3D-CSAD: Untrained 3D Anomaly Detection for Complex Manufacturing Surfaces

TL;DR

This work tackles 3D anomaly detection on complex manufacturing surfaces without training data by transforming a single point cloud into a set of directional profiles, decomposing the surface into basic components, and applying Robust Principal Component Analysis on each component. The method combines profile generation, a novel component segmentation and cleaning (CSC) step, and component-based RPCA to model the reference surface as low-rank while isolating sparse anomalies. It demonstrates strong empirical performance against baselines on synthetic holes and scratches across multiple parts, with ablations confirming the critical role of CSC. The approach offers a practical, training-free solution for automatic surface quality inspection in manufacturing, with potential for real-time QA on complex geometries.

Abstract

The surface quality inspection of manufacturing parts based on 3D point cloud data has attracted increasing attention in recent years. The reason is that the 3D point cloud can capture the entire surface of manufacturing parts, unlike the previous practices that focus on some key product characteristics. However, achieving accurate 3D anomaly detection is challenging, due to the complex surfaces of manufacturing parts and the difficulty of collecting sufficient anomaly samples. To address these challenges, we propose a novel untrained anomaly detection method based on 3D point cloud data for complex manufacturing parts, which can achieve accurate anomaly detection in a single sample without training data. In the proposed framework, we transform an input sample into two sets of profiles along different directions. Based on one set of the profiles, a novel segmentation module is devised to segment the complex surface into multiple basic and simple components. In each component, another set of profiles, which have the nature of similar shapes, can be modeled as a low-rank matrix. Thus, accurate 3D anomaly detection can be achieved by using Robust Principal Component Analysis (RPCA) on these low-rank matrices.

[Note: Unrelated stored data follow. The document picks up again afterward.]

Calculated properties

At the ωB97X-D3(BJ) level, gaseous HfF4(NH3)⁺ (doublet, in loosely held pieces, cation of: amminetetrafluorohafnium) shows a Hirshfeld charge on the Hf atom of 1.13 e, a least positive Hirshfeld charge on one F atom of -0.24 e, a most positive Hirshfeld charge on one F atom of -0.22 e, a Hirshfeld spin population on the Hf atom of 0.00 and a Hirshfeld spin population on each F atom of 0.00.
According to ωB97X-D3(BJ), gaseous Hf(OiPr)4 (name: tetraisopropoxohafnium) has a Hirshfeld charge on the Hf atom of 0.82 e and a Hirshfeld charge on each isopropoxo ligand of -0.21 e.
According to ωB97X-D3(BJ), gaseous HfCl2(OtBu) (name: (tert-butoxo)dichlorohafnium) has a Hirshfeld charge on the Hf atom of 0.58 e, a Hirshfeld charge on each Cl atom of -0.23 e, a Hirshfeld charge on the tert-butoxo ligand of -0.12 e, a Hirshfeld spin population on the Hf atom of 0.94, a Hirshfeld spin population on each Cl atom of 0.02 and a Hirshfeld spin population on the tert-butoxo ligand of 0.02.
According to ωB97X-D3(BJ), gaseous HfCp(NMe2)2 (name: (cyclopentadienyl)bis(dimethylamido)hafnium) has a Hirshfeld charge on the Hf atom of 0.47 e, a Hirshfeld charge on the cyclopentadienyl ligand of -0.09 e, a least positive Hirshfeld charge on one dimethylamido ligand of -0.19 e, a most positive Hirshfeld charge on one dimethylamido ligand of -0.18 e, a Hirshfeld spin population on the Hf atom of 0.81 and a Hirshfeld spin population on the cyclopentadienyl ligand of 0.14.
According to ωB97X-D3(BJ), gaseous HfCl3(NH2)⁻ (doublet, anion of: amidotrichlorohafnium) has a Hirshfeld charge on the Hf atom of 0.34 e, a least positive Hirshfeld charge on one Cl atom of -0.37 e, a most positive Hirshfeld charge on one Cl atom of -0.35 e, a Hirshfeld charge on the amido ligand of -0.27 e, a Hirshfeld spin population on the Hf atom of 0.88 and a Hirshfeld spin population on each Cl atom of 0.03.
At the ωB97X-D3(BJ) level, gaseous Hf(NMe2)2(OMe)⁺ (singlet, cation of: bis(dimethylamido)(methoxo)hafnium) shows a Hirshfeld charge on the Hf atom of 1.03 e, a least positive Hirshfeld charge on one dimethylamido ligand of 0.01 e, a most positive Hirshfeld charge on one dimethylamido ligand of 0.05 e and a Hirshfeld charge on the methoxo ligand of -0.10 e.
At the ωB97X-D3(BJ) level, gaseous HfCl3(OMe) (name: trichloro(methoxo)hafnium) shows a Hirshfeld charge on the Hf atom of 0.72 e, a Hirshfeld charge on each Cl atom of -0.20 e and a Hirshfeld charge on the methoxo ligand of -0.12 e.
According to ωB97X-D3(BJ), gaseous HfCl3(acac)⁻ (doublet, anion of: (acetylacetonato)trichlorohafnium) has a Hirshfeld charge on the Hf atom of 0.65 e, a least positive Hirshfeld charge on one Cl atom of -0.36 e, a most positive Hirshfeld charge on one Cl atom of -0.31 e, a Hirshfeld charge on the acetylacetonato ligand of -0.66 e, a Hirshfeld spin population on the Hf atom of 0.07 and a Hirshfeld spin population on each Cl atom of 0.01.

Extensive numerical experiments on different types of parts show that our method achieves promising results compared with the benchmark methods.

Figures (12)

• Figure 1: Motivation of proposed 3D anomaly detection for complex manufacturing surfaces with a single sample. (a) is the input parts. (b) is the surface generation process from the perspective of design. (c) is the low-rank matrix stacked by multiple profiles, and (d) is anomaly detection results based on one single point cloud sample.
• Figure 2: Illustration of the causes of error points during profile generation. (a) The points distribution point cloud in the surface pointed to by the arrow, where blue points are the surface points and red points are edge points. (b) The generated deviated profile (in yellow) caused by unstructured edge points. (c) the real generated profiles. (d) The profile matrix with error points.
• Figure 3: The framework of the proposed method, which consists of three major steps, i.e., profile generation, component segmentation and cleaning module (CSC), and component-based RPCA (C-RPCA).
• Figure 4: The procedure of profile generation step.
• Figure 5: The illustration of profile generation step. (a) the illustration of the slicing plane on input point cloud data. (b) the sliced 3D profiles. (c) 2D profiles fitted by B-spline curve. (d) the matrix stacked by the aligned 2D profiles.